WHAT IS BEING ASKED:
Since only part of the material below is wanted, output exactly the lines from the one with "When Ba₄N₂ClF in" up to and including the one with "When ZrRu4Sn3 in".

RECORDS:
○ ○ ○ ○ ○ ○ ○
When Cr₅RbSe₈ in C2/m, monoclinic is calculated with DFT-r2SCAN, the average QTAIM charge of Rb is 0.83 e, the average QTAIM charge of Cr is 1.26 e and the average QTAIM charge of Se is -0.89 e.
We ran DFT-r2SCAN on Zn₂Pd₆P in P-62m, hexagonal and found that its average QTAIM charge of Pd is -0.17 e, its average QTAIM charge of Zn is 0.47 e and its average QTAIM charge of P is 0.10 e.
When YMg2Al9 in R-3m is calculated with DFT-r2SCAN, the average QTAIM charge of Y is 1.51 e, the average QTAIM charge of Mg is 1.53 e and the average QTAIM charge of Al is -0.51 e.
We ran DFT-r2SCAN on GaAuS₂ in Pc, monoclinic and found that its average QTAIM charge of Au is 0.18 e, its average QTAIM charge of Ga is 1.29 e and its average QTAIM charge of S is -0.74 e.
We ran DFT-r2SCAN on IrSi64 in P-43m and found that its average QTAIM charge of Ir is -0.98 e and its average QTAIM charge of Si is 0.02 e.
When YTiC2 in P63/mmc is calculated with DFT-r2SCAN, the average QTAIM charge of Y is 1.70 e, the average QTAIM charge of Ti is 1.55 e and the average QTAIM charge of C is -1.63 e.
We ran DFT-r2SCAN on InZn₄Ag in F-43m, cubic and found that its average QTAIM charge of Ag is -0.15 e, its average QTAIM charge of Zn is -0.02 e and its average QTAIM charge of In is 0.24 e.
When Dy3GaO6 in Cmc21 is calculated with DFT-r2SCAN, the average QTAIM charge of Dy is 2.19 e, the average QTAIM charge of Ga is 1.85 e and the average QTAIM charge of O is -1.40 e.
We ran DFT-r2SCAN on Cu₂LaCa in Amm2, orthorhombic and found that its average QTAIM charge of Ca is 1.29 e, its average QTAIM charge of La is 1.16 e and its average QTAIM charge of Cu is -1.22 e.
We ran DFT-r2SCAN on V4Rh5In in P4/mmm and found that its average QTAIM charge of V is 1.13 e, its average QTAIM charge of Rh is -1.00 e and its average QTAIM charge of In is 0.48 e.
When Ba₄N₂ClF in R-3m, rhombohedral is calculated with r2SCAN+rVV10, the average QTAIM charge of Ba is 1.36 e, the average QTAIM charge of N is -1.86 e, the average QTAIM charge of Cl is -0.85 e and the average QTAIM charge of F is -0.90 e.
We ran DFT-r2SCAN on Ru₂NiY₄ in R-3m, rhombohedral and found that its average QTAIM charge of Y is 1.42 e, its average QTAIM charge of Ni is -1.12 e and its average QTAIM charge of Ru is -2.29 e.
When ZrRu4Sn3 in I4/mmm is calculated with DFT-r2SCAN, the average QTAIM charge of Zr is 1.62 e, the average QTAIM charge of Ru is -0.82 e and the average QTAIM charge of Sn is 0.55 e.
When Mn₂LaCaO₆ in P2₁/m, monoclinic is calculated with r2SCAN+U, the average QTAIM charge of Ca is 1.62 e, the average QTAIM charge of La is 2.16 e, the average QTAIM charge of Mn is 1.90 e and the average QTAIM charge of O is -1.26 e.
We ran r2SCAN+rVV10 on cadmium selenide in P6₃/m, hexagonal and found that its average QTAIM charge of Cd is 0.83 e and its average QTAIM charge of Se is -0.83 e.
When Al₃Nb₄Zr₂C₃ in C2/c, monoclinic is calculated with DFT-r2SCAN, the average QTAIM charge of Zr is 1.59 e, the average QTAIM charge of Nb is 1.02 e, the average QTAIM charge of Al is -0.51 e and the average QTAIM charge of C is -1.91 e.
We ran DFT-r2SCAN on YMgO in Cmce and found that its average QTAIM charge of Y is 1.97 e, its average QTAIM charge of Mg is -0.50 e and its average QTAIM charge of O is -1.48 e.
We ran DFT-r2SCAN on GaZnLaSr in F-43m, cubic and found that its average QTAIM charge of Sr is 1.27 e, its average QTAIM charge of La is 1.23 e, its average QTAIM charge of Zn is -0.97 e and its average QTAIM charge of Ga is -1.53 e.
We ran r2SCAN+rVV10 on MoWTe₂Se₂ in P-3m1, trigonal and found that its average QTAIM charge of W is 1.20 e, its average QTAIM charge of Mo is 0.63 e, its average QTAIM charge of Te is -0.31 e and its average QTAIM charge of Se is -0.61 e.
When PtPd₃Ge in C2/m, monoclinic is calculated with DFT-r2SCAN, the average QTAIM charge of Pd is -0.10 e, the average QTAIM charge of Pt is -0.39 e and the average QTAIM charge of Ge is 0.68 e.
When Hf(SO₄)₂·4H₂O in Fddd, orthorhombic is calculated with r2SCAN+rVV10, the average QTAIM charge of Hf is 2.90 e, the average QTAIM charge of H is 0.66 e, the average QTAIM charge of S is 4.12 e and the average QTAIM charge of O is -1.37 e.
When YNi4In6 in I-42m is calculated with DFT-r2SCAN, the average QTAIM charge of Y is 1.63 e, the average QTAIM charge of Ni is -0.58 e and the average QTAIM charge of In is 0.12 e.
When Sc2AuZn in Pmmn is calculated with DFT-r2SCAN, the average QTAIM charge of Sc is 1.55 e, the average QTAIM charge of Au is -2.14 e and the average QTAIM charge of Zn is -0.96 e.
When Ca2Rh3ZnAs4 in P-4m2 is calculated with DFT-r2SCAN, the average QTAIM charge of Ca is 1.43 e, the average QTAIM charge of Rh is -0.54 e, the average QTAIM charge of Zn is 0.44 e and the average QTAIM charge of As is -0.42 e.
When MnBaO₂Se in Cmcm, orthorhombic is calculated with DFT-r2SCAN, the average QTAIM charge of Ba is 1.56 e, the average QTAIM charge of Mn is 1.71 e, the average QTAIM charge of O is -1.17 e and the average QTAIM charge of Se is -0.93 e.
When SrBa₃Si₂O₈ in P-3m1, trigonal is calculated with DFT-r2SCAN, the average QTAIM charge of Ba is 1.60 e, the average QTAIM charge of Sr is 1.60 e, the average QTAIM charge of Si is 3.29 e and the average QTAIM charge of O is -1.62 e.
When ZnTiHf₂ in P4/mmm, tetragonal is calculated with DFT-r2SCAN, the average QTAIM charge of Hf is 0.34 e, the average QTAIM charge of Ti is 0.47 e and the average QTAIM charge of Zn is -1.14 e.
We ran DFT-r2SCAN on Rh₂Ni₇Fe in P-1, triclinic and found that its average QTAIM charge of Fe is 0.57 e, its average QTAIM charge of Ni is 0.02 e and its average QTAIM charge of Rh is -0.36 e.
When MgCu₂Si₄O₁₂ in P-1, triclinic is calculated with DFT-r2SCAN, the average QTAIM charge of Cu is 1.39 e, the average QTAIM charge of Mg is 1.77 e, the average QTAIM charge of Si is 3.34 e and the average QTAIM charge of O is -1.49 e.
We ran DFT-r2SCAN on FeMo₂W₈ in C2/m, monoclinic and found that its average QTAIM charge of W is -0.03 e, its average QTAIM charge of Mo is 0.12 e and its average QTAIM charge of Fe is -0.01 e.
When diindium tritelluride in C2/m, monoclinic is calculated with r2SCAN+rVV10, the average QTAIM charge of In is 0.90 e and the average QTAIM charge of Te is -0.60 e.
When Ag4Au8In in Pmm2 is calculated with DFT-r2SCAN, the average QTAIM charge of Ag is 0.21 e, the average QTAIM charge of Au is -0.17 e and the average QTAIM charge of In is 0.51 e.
○ ○ ○ ○ ○ ○ ○
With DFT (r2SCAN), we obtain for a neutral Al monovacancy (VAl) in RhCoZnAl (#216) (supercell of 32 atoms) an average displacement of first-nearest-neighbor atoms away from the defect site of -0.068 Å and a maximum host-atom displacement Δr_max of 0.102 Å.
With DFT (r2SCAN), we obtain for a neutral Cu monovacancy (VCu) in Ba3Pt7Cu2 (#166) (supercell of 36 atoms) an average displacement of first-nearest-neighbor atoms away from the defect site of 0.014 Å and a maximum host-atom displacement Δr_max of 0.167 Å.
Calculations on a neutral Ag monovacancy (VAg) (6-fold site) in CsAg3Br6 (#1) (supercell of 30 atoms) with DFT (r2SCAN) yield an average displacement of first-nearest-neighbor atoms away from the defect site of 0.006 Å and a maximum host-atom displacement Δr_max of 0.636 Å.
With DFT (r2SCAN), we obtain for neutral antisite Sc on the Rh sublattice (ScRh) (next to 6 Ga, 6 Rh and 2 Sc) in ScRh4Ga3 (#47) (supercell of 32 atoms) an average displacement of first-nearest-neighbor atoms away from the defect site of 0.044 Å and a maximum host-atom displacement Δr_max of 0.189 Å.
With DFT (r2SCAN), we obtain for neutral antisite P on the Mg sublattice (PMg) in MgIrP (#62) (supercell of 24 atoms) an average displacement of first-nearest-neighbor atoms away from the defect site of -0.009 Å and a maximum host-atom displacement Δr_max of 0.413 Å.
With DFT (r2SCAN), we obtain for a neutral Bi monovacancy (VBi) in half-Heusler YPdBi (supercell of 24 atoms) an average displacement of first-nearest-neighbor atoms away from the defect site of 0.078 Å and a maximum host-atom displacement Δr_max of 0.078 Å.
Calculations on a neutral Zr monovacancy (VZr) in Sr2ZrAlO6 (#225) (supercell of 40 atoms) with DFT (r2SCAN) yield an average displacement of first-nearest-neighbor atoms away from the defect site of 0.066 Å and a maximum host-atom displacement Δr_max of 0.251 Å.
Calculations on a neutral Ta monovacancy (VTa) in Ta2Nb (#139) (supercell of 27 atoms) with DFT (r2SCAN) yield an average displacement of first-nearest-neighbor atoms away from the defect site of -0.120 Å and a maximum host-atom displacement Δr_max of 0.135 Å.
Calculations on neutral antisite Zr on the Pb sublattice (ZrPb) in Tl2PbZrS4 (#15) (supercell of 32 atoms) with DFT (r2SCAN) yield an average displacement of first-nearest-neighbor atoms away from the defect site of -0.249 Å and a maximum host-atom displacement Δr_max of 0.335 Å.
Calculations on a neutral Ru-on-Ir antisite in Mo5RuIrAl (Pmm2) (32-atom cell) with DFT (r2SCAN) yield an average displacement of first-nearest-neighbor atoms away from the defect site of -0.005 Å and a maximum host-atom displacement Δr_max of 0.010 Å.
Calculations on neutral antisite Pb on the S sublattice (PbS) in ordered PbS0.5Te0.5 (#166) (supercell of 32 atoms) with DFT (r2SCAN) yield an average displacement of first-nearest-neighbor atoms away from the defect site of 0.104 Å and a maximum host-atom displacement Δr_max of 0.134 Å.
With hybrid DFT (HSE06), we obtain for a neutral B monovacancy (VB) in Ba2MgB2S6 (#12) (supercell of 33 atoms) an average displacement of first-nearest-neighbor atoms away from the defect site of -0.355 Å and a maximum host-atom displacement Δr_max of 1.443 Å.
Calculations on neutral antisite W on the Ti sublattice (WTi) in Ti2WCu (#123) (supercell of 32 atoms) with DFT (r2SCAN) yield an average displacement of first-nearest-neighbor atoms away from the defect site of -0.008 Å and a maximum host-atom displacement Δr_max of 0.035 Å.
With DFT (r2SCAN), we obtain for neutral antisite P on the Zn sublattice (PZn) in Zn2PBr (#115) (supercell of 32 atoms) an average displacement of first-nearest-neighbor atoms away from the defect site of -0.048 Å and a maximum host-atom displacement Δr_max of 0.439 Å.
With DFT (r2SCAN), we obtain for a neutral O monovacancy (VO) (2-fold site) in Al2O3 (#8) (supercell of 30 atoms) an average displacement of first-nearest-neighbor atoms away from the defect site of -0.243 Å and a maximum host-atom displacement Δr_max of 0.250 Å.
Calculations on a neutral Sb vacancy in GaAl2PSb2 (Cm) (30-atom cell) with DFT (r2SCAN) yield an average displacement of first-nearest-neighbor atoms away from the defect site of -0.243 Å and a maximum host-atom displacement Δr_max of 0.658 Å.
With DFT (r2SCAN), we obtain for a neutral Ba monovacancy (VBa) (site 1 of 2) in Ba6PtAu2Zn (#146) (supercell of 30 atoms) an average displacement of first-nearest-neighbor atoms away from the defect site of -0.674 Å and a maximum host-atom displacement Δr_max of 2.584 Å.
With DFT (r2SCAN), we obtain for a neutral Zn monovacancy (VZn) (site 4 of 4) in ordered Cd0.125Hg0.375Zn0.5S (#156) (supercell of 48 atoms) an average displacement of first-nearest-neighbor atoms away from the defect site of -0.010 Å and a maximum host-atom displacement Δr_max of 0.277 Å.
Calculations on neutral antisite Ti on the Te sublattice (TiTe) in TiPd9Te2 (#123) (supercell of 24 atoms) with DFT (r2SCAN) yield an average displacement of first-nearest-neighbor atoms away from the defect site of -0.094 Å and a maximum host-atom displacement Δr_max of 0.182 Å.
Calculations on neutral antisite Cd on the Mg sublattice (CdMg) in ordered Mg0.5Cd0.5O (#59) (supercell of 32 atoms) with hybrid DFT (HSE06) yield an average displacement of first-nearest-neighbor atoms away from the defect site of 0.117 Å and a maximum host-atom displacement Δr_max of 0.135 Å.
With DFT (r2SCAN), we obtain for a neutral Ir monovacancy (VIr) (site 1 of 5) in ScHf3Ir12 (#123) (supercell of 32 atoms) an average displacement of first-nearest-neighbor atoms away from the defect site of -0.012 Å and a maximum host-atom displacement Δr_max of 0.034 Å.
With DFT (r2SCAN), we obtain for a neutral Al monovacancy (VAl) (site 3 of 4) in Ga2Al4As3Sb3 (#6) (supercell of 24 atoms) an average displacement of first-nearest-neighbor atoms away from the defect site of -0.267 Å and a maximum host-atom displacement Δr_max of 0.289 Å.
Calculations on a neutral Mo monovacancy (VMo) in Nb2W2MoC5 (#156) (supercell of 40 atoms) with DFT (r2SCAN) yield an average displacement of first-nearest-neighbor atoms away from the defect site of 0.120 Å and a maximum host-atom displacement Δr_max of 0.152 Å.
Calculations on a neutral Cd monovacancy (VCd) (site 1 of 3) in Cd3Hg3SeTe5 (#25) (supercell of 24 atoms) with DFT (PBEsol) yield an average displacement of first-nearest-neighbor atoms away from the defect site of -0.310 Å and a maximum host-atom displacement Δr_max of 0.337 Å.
○ ○ ○ ○ ○ ○ ○
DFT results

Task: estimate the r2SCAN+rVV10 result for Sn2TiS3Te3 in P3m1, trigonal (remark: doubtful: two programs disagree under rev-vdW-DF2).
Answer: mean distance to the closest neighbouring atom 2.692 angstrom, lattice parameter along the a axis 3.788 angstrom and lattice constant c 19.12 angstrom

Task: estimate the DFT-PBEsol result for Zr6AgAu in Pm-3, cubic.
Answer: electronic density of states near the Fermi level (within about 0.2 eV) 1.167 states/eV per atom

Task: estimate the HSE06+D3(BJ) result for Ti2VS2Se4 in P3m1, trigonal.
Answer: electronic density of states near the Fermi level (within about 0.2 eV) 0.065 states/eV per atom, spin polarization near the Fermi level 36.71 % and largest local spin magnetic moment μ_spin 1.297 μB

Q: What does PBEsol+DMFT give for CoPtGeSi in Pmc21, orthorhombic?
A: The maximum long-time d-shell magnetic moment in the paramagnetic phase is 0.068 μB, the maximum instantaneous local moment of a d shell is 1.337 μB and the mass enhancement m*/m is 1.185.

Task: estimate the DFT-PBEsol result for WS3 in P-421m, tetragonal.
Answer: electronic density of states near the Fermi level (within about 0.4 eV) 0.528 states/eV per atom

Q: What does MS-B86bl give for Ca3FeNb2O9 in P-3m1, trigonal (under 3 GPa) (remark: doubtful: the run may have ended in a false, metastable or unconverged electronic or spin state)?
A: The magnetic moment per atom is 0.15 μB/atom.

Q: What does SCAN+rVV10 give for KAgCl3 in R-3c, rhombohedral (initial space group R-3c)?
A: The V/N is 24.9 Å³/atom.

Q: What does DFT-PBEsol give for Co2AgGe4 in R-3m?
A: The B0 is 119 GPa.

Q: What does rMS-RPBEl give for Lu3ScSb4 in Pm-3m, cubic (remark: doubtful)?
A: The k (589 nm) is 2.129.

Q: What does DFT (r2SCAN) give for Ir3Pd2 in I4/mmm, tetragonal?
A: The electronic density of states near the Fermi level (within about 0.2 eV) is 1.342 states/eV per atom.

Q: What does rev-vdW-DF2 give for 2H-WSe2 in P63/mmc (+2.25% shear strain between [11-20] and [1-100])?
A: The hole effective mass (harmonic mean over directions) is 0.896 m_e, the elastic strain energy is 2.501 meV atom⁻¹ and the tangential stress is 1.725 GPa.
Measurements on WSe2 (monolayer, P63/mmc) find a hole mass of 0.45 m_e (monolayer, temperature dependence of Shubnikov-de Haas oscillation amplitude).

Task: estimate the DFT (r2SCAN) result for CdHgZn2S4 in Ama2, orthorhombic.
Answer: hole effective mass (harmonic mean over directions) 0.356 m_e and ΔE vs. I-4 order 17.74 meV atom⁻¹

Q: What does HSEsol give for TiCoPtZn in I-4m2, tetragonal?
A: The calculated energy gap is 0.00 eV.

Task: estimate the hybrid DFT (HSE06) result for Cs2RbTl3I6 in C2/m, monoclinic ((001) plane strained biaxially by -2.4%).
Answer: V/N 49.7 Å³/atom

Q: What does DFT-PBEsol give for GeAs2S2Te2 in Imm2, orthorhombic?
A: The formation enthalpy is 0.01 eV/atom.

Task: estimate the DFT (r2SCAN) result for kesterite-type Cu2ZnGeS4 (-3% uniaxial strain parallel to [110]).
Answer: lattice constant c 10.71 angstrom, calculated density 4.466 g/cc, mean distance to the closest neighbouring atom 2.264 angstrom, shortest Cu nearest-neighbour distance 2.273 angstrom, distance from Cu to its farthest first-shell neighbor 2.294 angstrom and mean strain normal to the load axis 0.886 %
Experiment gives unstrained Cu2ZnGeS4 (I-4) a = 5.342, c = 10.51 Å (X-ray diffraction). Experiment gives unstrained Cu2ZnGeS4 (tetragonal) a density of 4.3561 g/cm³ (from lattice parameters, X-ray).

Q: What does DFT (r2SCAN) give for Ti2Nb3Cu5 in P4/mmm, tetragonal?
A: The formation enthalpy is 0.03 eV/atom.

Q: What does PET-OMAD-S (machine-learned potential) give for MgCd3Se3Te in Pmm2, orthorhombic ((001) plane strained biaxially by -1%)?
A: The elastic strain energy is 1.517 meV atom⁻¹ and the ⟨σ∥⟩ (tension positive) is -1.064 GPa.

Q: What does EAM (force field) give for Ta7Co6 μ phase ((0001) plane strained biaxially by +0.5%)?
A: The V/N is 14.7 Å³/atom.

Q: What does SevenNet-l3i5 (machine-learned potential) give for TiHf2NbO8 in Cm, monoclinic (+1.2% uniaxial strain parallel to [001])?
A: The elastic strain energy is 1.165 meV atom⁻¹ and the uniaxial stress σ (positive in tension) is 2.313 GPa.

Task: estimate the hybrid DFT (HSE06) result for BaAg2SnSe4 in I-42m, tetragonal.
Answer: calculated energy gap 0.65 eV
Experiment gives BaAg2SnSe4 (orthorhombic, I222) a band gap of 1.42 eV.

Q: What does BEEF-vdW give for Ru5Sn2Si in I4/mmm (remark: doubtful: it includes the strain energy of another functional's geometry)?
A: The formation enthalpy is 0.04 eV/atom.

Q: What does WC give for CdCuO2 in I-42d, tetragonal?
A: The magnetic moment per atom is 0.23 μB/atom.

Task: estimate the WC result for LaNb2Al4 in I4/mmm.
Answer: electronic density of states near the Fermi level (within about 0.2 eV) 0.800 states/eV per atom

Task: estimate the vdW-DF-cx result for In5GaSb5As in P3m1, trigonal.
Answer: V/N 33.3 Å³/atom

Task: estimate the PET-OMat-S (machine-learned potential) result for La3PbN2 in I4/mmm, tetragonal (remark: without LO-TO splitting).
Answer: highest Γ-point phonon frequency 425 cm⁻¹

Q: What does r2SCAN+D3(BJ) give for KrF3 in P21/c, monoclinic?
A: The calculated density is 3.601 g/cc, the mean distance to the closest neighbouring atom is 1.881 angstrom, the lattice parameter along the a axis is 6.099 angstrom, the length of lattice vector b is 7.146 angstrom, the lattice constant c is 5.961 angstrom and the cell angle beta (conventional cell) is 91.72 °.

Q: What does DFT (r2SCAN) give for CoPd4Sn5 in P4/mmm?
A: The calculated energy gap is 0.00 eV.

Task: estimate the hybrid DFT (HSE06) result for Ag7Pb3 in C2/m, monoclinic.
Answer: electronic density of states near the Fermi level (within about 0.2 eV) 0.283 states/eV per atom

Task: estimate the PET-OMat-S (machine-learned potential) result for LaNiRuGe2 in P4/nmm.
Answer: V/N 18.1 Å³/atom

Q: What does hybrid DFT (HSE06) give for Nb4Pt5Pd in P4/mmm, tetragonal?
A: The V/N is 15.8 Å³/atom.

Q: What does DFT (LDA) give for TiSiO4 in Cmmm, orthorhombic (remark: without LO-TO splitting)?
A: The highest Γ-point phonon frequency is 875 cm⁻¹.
○ ○ ○ ○ ○ ○ ○
ANSWER TO THIS EXERCISE:
When Ba₄N₂ClF in R-3m, rhombohedral is calculated with r2SCAN+rVV10, the average QTAIM charge of Ba is 1.36 e, the average QTAIM charge of N is -1.86 e, the average QTAIM charge of Cl is -0.85 e and the average QTAIM charge of F is -0.90 e.
We ran DFT-r2SCAN on Ru₂NiY₄ in R-3m, rhombohedral and found that its average QTAIM charge of Y is 1.42 e, its average QTAIM charge of Ni is -1.12 e and its average QTAIM charge of Ru is -2.29 e.
When ZrRu4Sn3 in I4/mmm is calculated with DFT-r2SCAN, the average QTAIM charge of Zr is 1.62 e, the average QTAIM charge of Ru is -0.82 e and the average QTAIM charge of Sn is 0.55 e.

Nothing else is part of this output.